See Frederick Sheehan's Interview on "The Larry Parks Show" (Janurary 12, 2012)


 

Federal Reserve Chairman Ben S. Bernanke has finally achieved his childhood fantasy. He has passed into existence (note: not law, regulation, or any other formal apparatus that cannot be ripped from his bodice by the People's Representatives) a policy of achieving 2.0% inflation.

From a January 25, 2012, Federal Reserve press release: "The Committee judges that inflation at the rate of 2 percent, as measured by the annual change in the price index for personal consumption expenditures, is most consistent over the longer run with the Federal Reserve's statutory mandate." (For the prelude to his ploy, see: "Presidential Rivals: Drop the 'One Percent.' Trumpet the 'Negative Four Percent.'" and "A Quartet of Fed Chairmen Body Slam Bernanke.")

"Personal consumption expenditures" are calculated by the Commerce Department. They have been rising at a 1.7% annual rate. This must be why the ad lib policymakers at the Fed drop-kicked the CPI (consumer price index, calculated by the Bureau of Labor Statistics) into the Potomac, since it is rising at a 3.0% annual rate. The pilferers might still have chosen the CPI, after dropping food and energy: a measure Chairman Bernanke often talked about. The ex-food, ex-energy CPI rose at a much-closer-to-target 2.2% over the past year.

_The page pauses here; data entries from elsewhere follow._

Si -6.116 13.042 21.461
Si 0.034 20.006 21.535
Si 0.054 9.275 21.556
O -3.85 10.705 21.557
O 6.865 10.758 21.61
O 2.948 7.119 21.743
O -5.942 9.04 21.733
O 2.923 17.849 21.718
Si 1.675 3.284 21.827
O 1.437 4.897 21.76
O 4.804 9.042 21.779
O -1.536 9.501 21.785
O 9.169 9.511 21.759
Si -2.295 10.925 21.83
Si 8.433 10.946 21.839
Si 1.685 14.013 21.843
O 1.429 15.622 21.782
O -5.322 6.538 22.144
O 5.435 6.547 22.198
Si -3.815 6.023 22.368
Si -3.783 16.733 22.372
Si 2.244 5.98 22.639
Si 2.237 16.722 22.64
O -3.822 4.464 22.819
O -3.801 15.182 22.846
O 0.784 9.048 22.967
O -5.59 13.187 22.988
O 5.117 13.195 22.978
O 0.757 19.794 22.95
O 1.407 2.669 23.294
O -2.12 11.558 23.299
O 8.647 11.55 23.316
O 1.456 13.391 23.313
O 3.385 5.143 23.418
O 3.384 15.895 23.421
O -3.159 6.854 23.598
O -3.065 17.575 23.56
O 1.319 6.638 23.778
Si -4.592 14.154 23.82
Si 6.125 14.157 23.801
O 1.319 17.394 23.777
H 1.846 3.041 24.062
H 1.891 13.778 24.076
Si 0.636 8.033 24.204
Si 0.656 18.798 24.207
O -0.901 7.735 24.495
O 7.144 13.233 24.634
O -0.866 18.503 24.579
Si -2.738 11.866 24.749
Si 7.99 11.868 24.747
O -3.584 13.233 24.668
Si 3.862 5.012 24.943
Si -2.297 7.113 24.941
O -5.433 15.008 24.907
O 5.292 15.008 24.898
Si 3.865 15.744 24.942
Si -2.27 17.845 24.942
O -3.68 10.63 25.228
O 7.04 10.635 25.22
O 1.307 8.674 25.501
O 1.382 19.469 25.459
O 2.726 4.081 25.63
O 3.984 6.455 25.636
O 2.727 14.812 25.626
O 3.994 17.18 25.647
O -2.085 5.72 25.753
O -1.51 12.092 25.77
O 9.198 12.1 25.791
O -2.074 16.448 25.75
O 7.734 8.179 25.931
O -2.96 8.189 25.954
O -5.449 8.747 26.085
O 5.256 8.755 26.074
Si -3.976 9.409 26.249
Si 6.734 9.408 26.235
H 2.801 10.537 26.306
H -7.867 10.571 26.356
O 0.743 2.617 26.494
O 0.748 13.338 26.491
Si 4.4 7.549 26.75
Si -6.317 7.549 26.76
Si -8.636 9.389 26.755
Si 2.053 9.359 26.754
Si -0.758 2.183 26.946
Si 2.022 3.483 26.95
Si -0.754 12.903 26.935
Si 2.023 14.209 26.945
O -1.558 14.275 27.247
Si -1.883 15.863 27.247
O -1.559 3.556 27.26
Si -1.882 5.144 27.253
O 3.071 8.235 27.357
O 3.081 18.968 27.36
O 6.867 9.993 27.746
O -7.645 13.25 27.696
O 3.084 13.253 27.689
O -5.517 14.825 27.741
O 5.221 14.824 27.74
O -3.848 10.003 27.756
O 0.98 20.543 27.846
O 1.643 4.703 27.927
O -5.478 6.765 27.903
O 5.248 6.766 27.888
O 0.968 9.803 27.862
O 1.639 15.427 27.922
O -0.66 5.957 27.962
O -0.667 16.674 27.969
O -3.233 5.383 28.092
O -5.365 12.138 28.075
O 5.36 12.134 28.06
O -3.239 16.096 28.079
O -0.633 11.901 28.201
O 10.099 11.907 28.211
Si -6.196 13.486 28.361
Si 4.535 13.485 28.351
Si -4.805 16.121 28.425
Si 5.926 16.121 28.433
Si -4.618 10.92 28.845
Si 6.105 10.918 28.834
Si 0.58 5.453 28.881
Si 0.084 10.633 28.922
Si 10.813 10.628 28.916
Si 0.579 16.174 28.882
O -0.981 9.628 29.612
O 9.747 9.606 29.581
O -5.688 10.007 29.642
O 5.037 10.014 29.643
O 1.359 17.359 29.644
O 1.36 6.633 29.652
H -3.129 17.903 29.746
H -3.117 7.201 29.759
O -0.009 4.395 29.935
O -3.59 11.593 29.879
O 7.141 11.597 29.857
O -6.326 13.775 29.946
O 4.404 13.769 29.937
O -0.001 15.116 29.942
O -5.012 16.012 30.034
O 5.716 16.006 30.04
H 2.344 2.454 30.164
O -9.752 11.119 30.166
O 0.987 11.142 30.151
H 2.354 13.204 30.209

Whatever the Fed's reasons for siding with personal consumption expenditures, the BLS states (in its December Consumer Price Index Survey) that food prices rose 4.7% over the past year. Dairy and related products rose 8.1% in 2011. From the American Petroleum Institute: gasoline prices have risen 9.5% over the past year. McDonald's announced on Tuesday that it is increasing prices again - it did so three times last year - due to higher costs. That probably includes transportation. The recently released Cass Freight Index (through December 2011) noted that North American freight costs "were up an astounding 18.8% against an increase in freight volumes of only 0.7%."

After the Fed press release, Burglar Ben held a press conference. This is part of his "transparency" ploy. Among other oddball comments, the math whiz claimed: "At levels of inflation this low, interest rates should fully compensate for the losses to savers." To approximate, current savings rates in the United States are about 0.0001%. The Fed's press release left a clear path for someone to bludgeon the Bernanke Fed. (Nobody will, but we can pretend.) From the aforementioned press release: "The inflation rate over the longer run is primarily determined by monetary policy...." Monetary policy is in the hands of a man who cannot subtract.

It is slowly becoming clearer that Alan Greenspan should be warming up in the bullpen.